“Kris Kobach used flawed research to defend Trump’s voter fraud panel, experts say”

WaPo:

One of the foremost proponents of stricter voter identification laws, Kobach, who is running in the primary Tuesday for the Republican nomination for the state’s governorship, has been undeterred since a federal judge struck down a restrictive voting law for which he had advocated in the state.

And in a statement sent to The Washington Post, Kobach accused Dunlap of being “willfully blind to the voter fraud in front of his nose,” pointing to studies from two conservative groups about the supposed voter fraud about which he has been so vocal: a database from the Heritage Foundation that found 983 convictions in state, local and federal elections dating back decades; and a study from the Government Accountability Institute, a nonprofit founded by Stephen K. Bannon and another Breitbart editor, that purported to find 8,400 instances of double voting in the 2016 election…

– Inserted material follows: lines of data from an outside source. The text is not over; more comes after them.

Crystal	Symmetry	System	Functional	Remark	Result
Sc2Sb on 4H-SiC(000-1)	-	-	ML-r2SCAN	-	interface energy 1.19 J/m²
Zr	Im-3m, No. 229	Mo in dilute solid solution	ML-r2SCAN	-	heat of solution from its element 0.86 eV
MgSi6Ag3Pt2	P3m1, No. 156	-	ML-r2SCAN	-	plasma frequency 4.40 eV
Fd-3m ZnFe2O4(100) on F-43m GaAs(111)B	-	-	ML-r²SCAN+rVV10 with HSE06 band edges	-	valence offset (film less substrate) -1.66 eV
C solute in Mo at 900 K	-	-	ML-r2SCAN	-	free energy of segregation to grain boundaries -2.19 eV
FrNdCdPo2Te	Cmcm	Mg on Cd's site, in the growth that favours it most	ML-r²SCAN with HSE06 band edges	further charges may be stable	formation energy with Fermi level in mid gap 0.07 eV
Al0.0625Ga0.9375As0.8125P0.1875/Al0.125Ga0.875As0.875P0.125 on GaAs(001)	-	-	ML-HSE06+SOC	this method failed a lab check	electron barrier from the first layer into the second 0.01 eV
CoFe2Te3(0 1 3) slab	Imm2, No. 44	-	ML-RPBE	-	adsorption energy of CO by RPBE -0.79 eV
Zr6AsSe2S4N2	R-3m, No. 166	-	ML-r²SCAN+D4	-	formation energy -1.70 eV per atom
Ga2SiTe	I-42d, No. 122	-	ML-r²SCAN+rVV10, quasi-harmonic to first order	-	mean linear thermal expansion at 300 K by r2SCAN 7.2 10⁻⁶/K
V3Ni3Ge2B3	P-3m1, No. 164	-	ML-r2SCAN	-	estimated band gap 0.00 eV
cubic CaO(100) on α-B6O(01-12)	-	-	ML-r²SCAN+rVV10	this method failed a lab check	work of separation 1.52 J/m²
YSc5SiNi2Ir2	Pmn21	-	ML-r2SCAN	-	plasma frequency 2.33 eV
Ge–In0.3125Ga0.6875As0.3125P0.6875 heterointerface, coherently strained to (110)-oriented Ge	-	-	ML-HSE06+SOC	this method failed a lab check	electron barrier from the first layer into the second 0.13 eV
AgYCO4	I-4, No. 82	-	ML-r2SCAN	-	electronic permittivity 3.47
Sr7Hf(BO3)6	R-3, No. 148	-	ML-r2SCAN	-	mean linear thermal expansion at 300 K 10.1 ppm/K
WFe2Ir3 [Cmmm] was studied in ML-r2SCAN meta-GGA, where its (ρλ)_max (worst transport axis) equals 20 ×10⁻¹⁶ Ω m².

LiLa9Pr2Zn25Au6 [P1] was studied in ML-r2SCAN meta-GGA, where its imaginary part of the interband dielectric function at 2 eV equals 21.

La8Sn2Pd [C2/m] was studied in ML-r2SCAN meta-GGA, where its bulk modulus (K) equals 39 GPa.

Within ML-r2SCAN meta-GGA, Tm11Rh4Sc9 [Cmmm] is found to have a mean atomic volume of 24 Å3/atom.

Within ML-r2SCAN meta-GGA, Cs2Ba3Te3Re2O20 [P-1] is found to have a D_calc of 5.6 g/cm^3.

Within ML-r²SCAN and r²SCAN+rVV10, K2O2 [Immm] is found to have an optical polarizability of 4.9 Å³ per formula unit.

Within ML-r2SCAN meta-GGA, Na2Al2Si3O10 [Fdd2] is found to have an energy-harvesting figure of merit FOM_max of 1.9 GPa.

Sn2SiF8 [C2/m] was studied in ML-r²SCAN shifted to the HSE06 gap, where its energy at which direct absorption first reaches 1 per micrometre equals 5.6 eV.

Within ML-r²SCAN + SOC, CaPO3 [P21/c] is found to have a valence-band spin-splitting energy of 0.0 meV.

Within ML-r2SCAN meta-GGA, La8Pt2Zn [C2/m] is found to have a (ρλ)_max (worst transport axis) of 31 ×10⁻¹⁶ Ω m².

Within ML-r2SCAN meta-GGA, V2MoMn3 [P4/mmm] is found to have a 33 component of the elastic stiffness tensor in Voigt notation of 201 GPa.

Sr7Hf3Zr14Nb6 [P21/m] was studied in ML-r2SCAN meta-GGA, where its DOS(EF) (with SOC) equals 1.0 per eV per atom.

Kobach’s response was included in the reports of outlets such as CNN, the Associated Pressand HuffPost. But election experts interviewed by The Post said that the two studies made for a flawed portrait of the issue of voter fraud. Examining them provides a window into the ways in which statistics are massaged and studies are selectively deployed in the push to address the supposed mass scourge of voter fraud with stricter voter identification laws. Though a handful of people vote illegally, either intentionally or unintentionally, every year, election experts say that there is no evidence that voter fraud is a widespread issue of any statistical significance.